General Purpose GPU

The HPC systems at Leeds also include general purpose GPU facilities for GPU-accelerated code. These differ between ARC3 and ARC4 but can be requested through the job submission script process as outlined below.

GPUs are not available on the login nodes, so a job must be submitted with the required arguments to run code that requires GPUs. Specific guidance on the required parameters for using a GPU are listed below, but general guidance on submitting jobs to the queues can be found in the Batch jobs section.

CUDA Module

To use the GPU cards you will need to ensure that the NVIDIA CUDA toolkit module is loaded into your environment:

$ module load cuda
# This needs to be done before compiling or running GPU code

Note that this version of the CUDA environment will only work with certain compiler versions:

  • INTEL versions 15 and 16

  • PGI versions >= 16.3

  • GNU version 4.8.2 (this is the gnu/native compiler)

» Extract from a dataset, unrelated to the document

Simulation summary

With r2SCAN, we obtain for orthorhombic VNbHf [Imma] an electric field gradient (EFG) Vzz at hafnium nuclei of 6.20 ×10²¹ V/m², a Hf-site field-gradient asymmetry parameter of 0.14, a size of the Hf NMR quadrupolar coupling CQ of 505 MHz, a max. NQR freq. (Hf) of 108 MHz, an electric field gradient (EFG) Vzz at niobium nuclei of -9.39 ×10²¹ V/m² and a Nb-site field-gradient asymmetry parameter of 0.95. With r2SCAN, we obtain for tetragonal InZnBa6 [I4/mmm] an electric field gradient (EFG) Vzz at zinc nuclei of -0.58 ×10²¹ V/m², a Zn-site field-gradient asymmetry parameter of 0.00, a size of the Zn NMR quadrupolar coupling CQ of 1.70 MHz, a max. NQR freq. (Zn) of 0.510 MHz, an electric field gradient (EFG) Vzz at indium nuclei of 1.82 ×10²¹ V/m² and an In-site field-gradient asymmetry parameter of 0.00. Calculations on AgZnNi2F8 [C2/m] with r2SCAN+U yield an electric field gradient (EFG) Vzz at silver nuclei of -23.4 ×10²¹ V/m², an Ag-site field-gradient asymmetry parameter of 0.08, an electric field gradient (EFG) Vzz at zinc nuclei of -4.09 ×10²¹ V/m², a Zn-site field-gradient asymmetry parameter of 0.83, a size of the Zn NMR quadrupolar coupling CQ of 12.1 MHz and a max. NQR freq. (Zn) of 3.28 MHz. Calculations on monoclinic C18H12N2O2Pt [P2_1/c] with r2SCAN+rVV10 yield an electric field gradient (EFG) Vzz at nitrogen nuclei of -3.56 ×10²¹ V/m², a N-site field-gradient asymmetry parameter of 0.06, a size of the N NMR quadrupolar coupling CQ of 1.76 MHz, a max. NQR freq. (N) of 1.34 MHz, an electric field gradient (EFG) Vzz at oxygen nuclei of 12.9 ×10²¹ V/m² and an O-site field-gradient asymmetry parameter of 0.28. With r2SCAN+rVV10, we obtain for C12H12Cl4N2O2Pu [P-1] an electric field gradient (EFG) Vzz at nitrogen nuclei of 1.74 ×10²¹ V/m², a N-site field-gradient asymmetry parameter of 0.78, a size of the N NMR quadrupolar coupling CQ of 0.861 MHz, a max. NQR freq. (N) of 0.814 MHz, an electric field gradient (EFG) Vzz at oxygen nuclei of 2.31 ×10²¹ V/m² and an O-site field-gradient asymmetry parameter of 0.02. Calculations on cubic Rh7La4P6 [Im-3m] with r2SCAN yield an electric field gradient (EFG) Vzz at lanthanum nuclei of 16.1 ×10²¹ V/m², a La-site field-gradient asymmetry parameter of 0.00, a size of the La NMR quadrupolar coupling CQ of 80.0 MHz, a max. NQR freq. (La) of 17.1 MHz, an electric field gradient (EFG) Vzz at phosphorus nuclei of 3.20 ×10²¹ V/m² and a P-site field-gradient asymmetry parameter of 0.00. With r2SCAN+rVV10, we obtain for rhombohedral WTa3SeS7 [R3m] an electric field gradient (EFG) Vzz at tungsten nuclei of -17.7 ×10²¹ V/m², a W-site field-gradient asymmetry parameter of 0.00, an electric field gradient (EFG) Vzz at selenium nuclei of -10.0 ×10²¹ V/m² and a Se-site field-gradient asymmetry parameter of 0.00. With r2SCAN, we obtain for monoclinic Ga3Rh2La2 [C2/m] an electric field gradient (EFG) Vzz at lanthanum nuclei of -12.7 ×10²¹ V/m², a La-site field-gradient asymmetry parameter of 0.69, a size of the La NMR quadrupolar coupling CQ of 63.3 MHz, a max. NQR freq. (La) of 12.9 MHz, an electric field gradient (EFG) Vzz at rhodium nuclei of 11.9 ×10²¹ V/m² and a Rh-site field-gradient asymmetry parameter of 0.18. Calculations on PbDyCuSe3 [Pnma] with r2SCAN yield an electric field gradient (EFG) Vzz at lead nuclei of -6.28 ×10²¹ V/m², a Pb-site field-gradient asymmetry parameter of 0.13, an electric field gradient (EFG) Vzz at copper nuclei of -1.32 ×10²¹ V/m², a Cu-site field-gradient asymmetry parameter of 0.23, a size of the Cu NMR quadrupolar coupling CQ of 7.00 MHz and a max. NQR freq. (Cu) of 3.53 MHz. Calculations on monoclinic Zn3Pt2Ni2 [C2/m] with r2SCAN yield an electric field gradient (EFG) Vzz at nickel nuclei of -0.40 ×10²¹ V/m², a Ni-site field-gradient asymmetry parameter of 0.00, a size of the Ni NMR quadrupolar coupling CQ of 1.57 MHz and a max. NQR freq. (Ni) of 0.785 MHz. Calculations on hexagonal ZnRhBa2 [P6_3/mmc] with r2SCAN+rVV10 yield an electric field gradient (EFG) Vzz at zinc nuclei of 8.18 ×10²¹ V/m², a Zn-site field-gradient asymmetry parameter of 0.00, a size of the Zn NMR quadrupolar coupling CQ of 24.1 MHz and a max. NQR freq. (Zn) of 7.24 MHz. Calculations on tetragonal Mn4WV5 [P4/mmm] with r2SCAN yield an electric field gradient (EFG) Vzz at tungsten nuclei of 17.0 ×10²¹ V/m² and a W-site field-gradient asymmetry parameter of 0.00.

To confirm what cards you have been allocated use the command:

$ nvidia-smi -L

ARC3

The ARC3 system is the first cluster at Leeds to include GPU accelerator technologies. These include:

  • 2 nodes each with 24 cores, 128GB of system memory, a hard disk drive within the node with 800GB capacity and 2 x NVIDIA K80 24Gbytes

  • 6 nodes each with 24 cores, 256GB of system memory, an SSD within the node with 650GB capacity and 4 x NVIDIA P100 12Gbytes

Usage

K80 GPU

To request K80 GPU resource you should use the flag:

#$ -l coproc_k80=<cards_per_compute_node>

Where <cards_per_compute_node> should be set to 1 or 2.

Job script line

Requested resource

#$ -l coproc_k80=1

A single K80 card, 12 CPU cores and 64GB system memory (half the available resource on a K80 node)

#$ -l coproc_k80=2

Both K80 cards, 24 CPU cores and 128GB system memory (all the available resource on a K80 node)

P100 GPU

To request P100 GPU resource you should use the flag:

#$ -l coproc_p100=<cards_per_compute_node>

Where <cards_per_compute_node> should be set to 1, 2, 3 or 4.

Job script line

Requested resource

#$ -l coproc_p100=1

A single P100 card, 6 CPU cores and 64GB system memory (one quarter of the available resource on a P100 node)

#$ -l coproc_p100=2

Two P100 cards, 12 CPU cores and 128GB system memory (half of the available resource on a P100 node)

#$ -l coproc_p100=3

Three P100 cards, 18 CPU cores and 192GB system memory (three-quarters of the available resource on a P100 node)

#$ -l coproc_p100=4

Four P100 cards, 24 CPU cores and 256GB system memory (all the available resource on a P100 node)

ARC4

The ARC4 system also comes with the following GPU resources:

  • 3 nodes each with 40 cores, 192GB of system memory, an SSD within the node with 128GB capacity and 4 x NVIDIA V100 32Gbytes

Usage

V100 GPU

To request V100 GPU resource you should use the flag:

#$ -l coproc_v100=<cards_per_compute_node>

Where <cards_per_compute_node> should be set to 1, 2, 3 or 4.

Job script line

Requested resource

#$ -l coproc_v100=1

A single V100 card, 10 CPU cores and 48GB system memory (one quarter of the available resource on a V100 node)

#$ -l coproc_v100=2

Two V100 cards, 20 CPU cores and 96GB system memory (half of the available resource on a V100 node)

#$ -l coproc_v100=3

Three V100 cards, 30 CPU cores and 144GB system memory (three-quarters of the available resource on a V100 node)

#$ -l coproc_v100=4

Four V100 cards, 40 CPU cores and 192GB system memory (all the available resource on a V100 node)